EXERCISE REQUIREMENTS —
a. According to the text on firearms and rioters, what does the state policeman offer when he stops the returning gang?
b. Check each statement against the text on firearms and rioters, answering yes if it agrees and no if it does not, and quote the deciding words: (i) in Example #2, a townsman shoots a motorcycle belonging to one of the group; (ii) in Example #3, backing their demands with firearms will almost guarantee the homeowners' safety; (iii) Northern Ireland and the former Yugoslavia are both lightly armed.
c. List every religious group that the text on firearms and rioters names in parentheses, giving each one once.

PAGE TEXT —
The threat of owned firearms here is going to affect and deter, I believe, opportunistic young people who are bent on hell-raising and who have put little or no thought into the possible consequences of what they are doing or why they are doing it.
Example #2: a large group of motorcyclists out on a lark enter a small town, where some of them get into an altercation with some townspeople. The altercation ends when one of the townsmen produces a gun and shoots the motorcycle of one of the group. The motorcyclists vow return and revenge, and later, heavily armed they return to wreck the town. A state policeman stops the returning gang and offers to take a couple members for a tour through the town. These members ride in a police car into the small town, where each adobe house is like a fort and just about every home owner is standing with a .30-30 at a window or door, waiting for the festivities to begin. (This is actually a real New Mexico story.)
In this case, the threat of owned firearms also has a decided effect. The motorcyclists are not mindless hoodlums and are motivated by a show of power and bravado, and back down when they see their vulnerability to some armed homeowners.
Example #3: In a Mexican town, a homeowner or group of homeowners is outraged by the depredations of a violent drug cartel. With whatever weapons they muster, they pose a threat to members of the drug cartel, warning them to stay out of the town.
In this case, the fact that the homeowners are backing their demands with firearms will almost guarantee their deaths. They may shoot or kill one or a few cartel members, but in such a case, the cartel will make sure that by one means or another, the homeowners are eliminated.
My point here is that different motivations constitute different threats, and not all threats can be lumped into the same bucket, where they are effectively dealt with by an armed citizen. In some areas, the threat may have to do with different ethnic groups. In some, it may be religious differences that motivate rioting. Politics could be the issue, based either on ideology or tribal affiliation. We could go through all of these and note significant factors to the ability of guns and the armed citizen's ability to protect himself and his family from harm. Northern Ireland (Roman Catholic and Protestant) and the former Yugoslavia (Roman Catholic, Orthodox, and Muslim) are both heavily armed areas, and people have been zestfully rioting and murdering each other for centuries in both areas.
My point here is that the motivation of the rioters needs to be considered -- not just the proximate cause, but the underlying factors, as well.

LISTED ENTRIES —
Simulation summary

formula  space group  case  functional  distance from Gd to P (the 4 nearest P) [Å]  stretching force constant between Gd and P (the 4 nearest P) [eV/Å²]
zinc-blende InP  F-43m  Gd on In's site, neutral  PBEsol  2.69  6.5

{"compound": "V₂Cl₃Br₃", "space_group": "P6̄2m", "system": "Mg-on-vanadium substitution (Mg_V), 1/6 substitution", "method": "MACE-MPA-0 (machine-learned potential)", "remark": "doubtful: it includes the strain energy of another functional's geometry", "energy of substitution [eV]": -1.06}
{"compound": "stannite Cu₂CdSnS₄", "space_group": "I4̄2m", "system": "Te-on-Sn substitution (Te_Sn), 1/4 substitution", "method": "PBEsol", "energy of substitution [eV]": 2.13}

First-principles data

| Compound | Symmetry | Case | Method | Remark | Energy of substitution [eV] |
|---|---|---|---|---|---|
| Zn₇S₄Se₂Te | #160 | In dopant on a Zn site (In_Zn) (site 5 of 7), substituted fraction x = 1/21 | DFT (r2SCAN) | - | 1.88 |
| RhAsI | #156 | Sn dopant on an As site (Sn_As), substituted fraction x = 1/9 | SevenNet-l3i5 (machine-learned potential) | doubtful: it includes the strain energy of another functional's geometry | -0.15 |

According to BLYP, Ge4Si3 (No. 160) (-2.4% biaxial strain parallel to (0001)) has a computed band-gap energy of 0.4 eV.

Experimentally, unstrained Cd2ZnSe3 (alloy, P63mc) has a band gap of 1.99 eV (295 K, photoluminescence). At the HSE06@PBE level, Cd2ZnSe3 (No. 119) (+2% biaxial strain parallel to (001)) shows a computed band-gap energy of 1.5 eV.

Experimentally, BN (P63/mmc) has a band gap of 6.0 eV (hexagonal (α-BN), approximate). According to TPSS, h-BN (No. 194) has a computed band-gap energy of 3.7 eV.

At the HSE06@PBE level, NaSb2NbO6 (No. 99) (pressure: 1 GPa) shows a computed band-gap energy of 1.6 eV.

First-principles data

## In<sub>0.25</sub>Ga<sub>0.75</sub>Sb/Al<sub>0.3125</sub>Ga<sub>0.6875</sub>Sb interface grown on InAs(001)
HSE06 + SOC results
electron barrier from the first layer into the second: 0.371 eV
hole barrier from the first layer into the second: 0.213 eV
calculated first layer's gap: 0.411 eV
calculated second layer's gap: 0.996 eV

## BaSn<sub>0.5</sub>Ge<sub>0.5</sub>O<sub>3</sub>/SrHf<sub>0.5</sub>Ti<sub>0.5</sub>O<sub>3</sub> interface grown on BaSn<sub>0.5</sub>Ge<sub>0.5</sub>O<sub>3</sub>(001)
a dielectric-dependent hybrid + SOC results
remark: this method failed a lab check: barrier for electrons
electron barrier from the first layer into the second: 2.64 eV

DFT results

formula & symmetry & case & method & result & measured \\
\hline
HfCuSi (210) & Pnma, orthorhombic & - & DFT (r2SCAN) & surface formation energy 1.83 J/m^2 & - \\
LaY2Ta3O12 & C2/c, monoclinic & - & DFT (r2SCAN) & bulk modulus K 152 GPa & - \\
Be10O7N2 & R3m, rhombohedral & - & DFT (r2SCAN) & modulus of rigidity 172 GPa; Young modulus 409 GPa & - \\
NaMgP7 & P213, cubic & - & r2SCAN+rVV10 & calculated bandgap energy 1.53 eV & - \\
rhombohedral LaAlO3 & R-3c, rhombohedral & temperature: 300 & Boltzmann equation in PET-MAD, on a structure that the potential relaxed and DFT didn't & fractional contribution of the wave-like channel to κph at room temperature from the BTE using a machine-learning potential (MLP) 6.87 %; τ_4ph⁻¹/τ_tot⁻¹ for heat-carrying phonons at room temperature (machine-learned potential, Boltzmann equation) 6.3 %; thermal-conductivity-weighted median phonon mean free path at room temperature from the BTE with a machine-learning interatomic potential 5.1 nm; MLIP lattice thermal conductivity in the a direction at room temperature from the phonon BTE 11.29 W/m-K; bb component of the lattice thermal conductivity tensor at room temperature (BTE with MLIP force constants) 11.29 W/m-K; κL along c at room temperature (MLIP-BTE) 12.92 W/m-K & thermal conductivity = 9 W/(m K) (295 K) \\
Sr4Sb2Se & Pbam, orthorhombic & - & r2SCAN+rVV10 & modulus of rigidity 19 GPa; Young modulus 48 GPa & - \\
SrCoTi2O6 & Pmn21, orthorhombic & - & r2SCAN+U & atomic volume 11.0 Å³/atom & - \\
Ni4BeSi (100) & P4/mmm, tetragonal & NSP calculation & DFT (r2SCAN) & surface formation energy 2.60 J/m^2 & - \\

Calculated properties

Formula, Space group, Case, Theory, Remark, Result, experimental value
Br8 F1 N1 Tl12, "P4/m, tetragonal", -, GGA-PBE, -, hole effective mass (harmonic mean over directions) 0.452 m_e, -
gallium phosphide (GaP), -, -, PET-MAD-S 1.6 (machine-learned potential), -, "shear modulus (VRH average) 49.70 GPa; Hill-averaged Young's modulus 123.0 GPa; total-energy difference E − E_Pa-3 -186.3 meV atom⁻¹; ν_VRH 0.237; theoretical Vickers hardness (Hv, empirical model) 7.505 GPa; polycrystalline P-wave velocity 5.909 km s⁻¹", "shear modulus = 55.3 GPa (isotropic average of measured elastic constants), Young's modulus = 140 GPa, Poisson's ratio = 0.305 (298 K), Knoop hardness = 945 kgf/mm² (zincblende), longitudinal speed of sound = 6.32 km/s (298 K)"
C1 Hf5 N4, "R-3m, rhombohedral", -, r²SCAN, -, density of states within about 0.2 eV of the Fermi energy 0.294 states/eV per atom, -
Hf1 N3 Nb1 Ti1, "Imm2, orthorhombic", -, GGA-PBEsol, -, density of states within about 0.2 eV of the Fermi energy 0.363 states/eV per atom, -
K2WO4, C2/m, -, PET-OMAD-S (machine-learned potential), without LO-TO splitting, maximum zone-center phonon frequency (no LO-TO splitting) 916 cm-1, "highest zone-centre phonon = 927 cm⁻¹ (powder, Raman spectroscopy)"
Co4 Ge4 Sr1 Zr1, "C2/m, monoclinic", +0.75% biaxial strain in the (010) plane, GGA-PBE, -, density of states within about 0.2 eV of the Fermi energy 0.649 states/eV per atom, -
Gd1 Li1 O1 S1, "P4/nmm, tetragonal", -, GGA-PBE, -, enthalpy of formation -2.43 eV atom⁻¹, -
As1 B1 In1 Sb1, "Pm, monoclinic", -, GGA-PBEsol, -, volume 22.6 Å³ per atom, -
DFT results

LiCaN (Pnma), +2% biaxial strain in the (001) plane, other dimensions held by vdW-DF -> strain energy per atom 5.990 meV per atom, mean biaxial stress (tension positive) 3.061 GPa
SnGe₃Si₂N₈ (#6), (010) biaxial strain, ε = -0.5% by MACE-MPA-0+D3(BJ) (machine-learned potential) -> strain energy per atom 0.652 meV per atom, mean biaxial stress (tension positive) -1.734 GPa
sphalerite ZnSe, (001) biaxial strain, ε = -1.5% by DFT-r2SCAN -> strain energy per atom 3.094 meV per atom, mean biaxial stress (tension positive) -1.305 GPa
V₄CP₂ (#189), -3% uniaxial deformation along [112̄0] by PET-OMAD-S (machine-learned potential) (remark: doubtful: the cell isn't fully relaxed) -> strain energy per atom 9.347 meV per atom, uniaxial tensile stress (negative in compression) -8.705 GPa
GeSe, sheet, +1.6% uniaxial strain in its plane, at right angles to a shortest lattice vector by DFT-PBE -> strain energy per atom 1.482 meV per atom, in-plane uniaxial stress (+ tensile, − compressive) 0.497 N/m
ordered NbAs₀.₁₂₅P₀.₈₇₅ (#5), shear strain of +3% between the [100] and [010] directions by MACE-MPA-0 (machine-learned potential) -> strain energy per atom 4.253 meV per atom, stress in shear 2.888 GPa
Ni₃Au (#166), shear strain of +2.25% between the [11̄00] and [112̄0] directions by EAM (force field) -> strain energy per atom 0.896 meV per atom, stress in shear 1.004 GPa
CdZn₅O₆ (#25), (001) biaxial strain, ε = +1.6% by PET-OMAD-S (machine-learned potential) -> strain energy per atom 1.582 meV per atom, mean biaxial stress (tension positive) 1.283 GPa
With DFT-r2SCAN, we obtain for cleavage on the (0001) plane of SiC (space group P63mc) (4H polytype, cut between atomic planes 1.89 Å apart, with Si outermost on one side and C on the other) (remark: not checked against measurements) a theoretical cohesive strength for rigid-block separation of 57.3 GPa and an opening displacement at peak traction of 0.52 angstrom.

formula, space group, method, calculated band gap [eV]
tetragonal InNbO4, #115, DFT (PBEsol), 2.00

ANSWERS TO EACH TASK —
a. To take a couple members for a tour through the town.

b.
(i) Yes: "one of the townsmen produces a gun and shoots the motorcycle of one of the group"
(ii) No: "will almost guarantee their deaths"
(iii) No: "are both heavily armed areas"

c.
- Roman Catholic
- Protestant
- Orthodox
- Muslim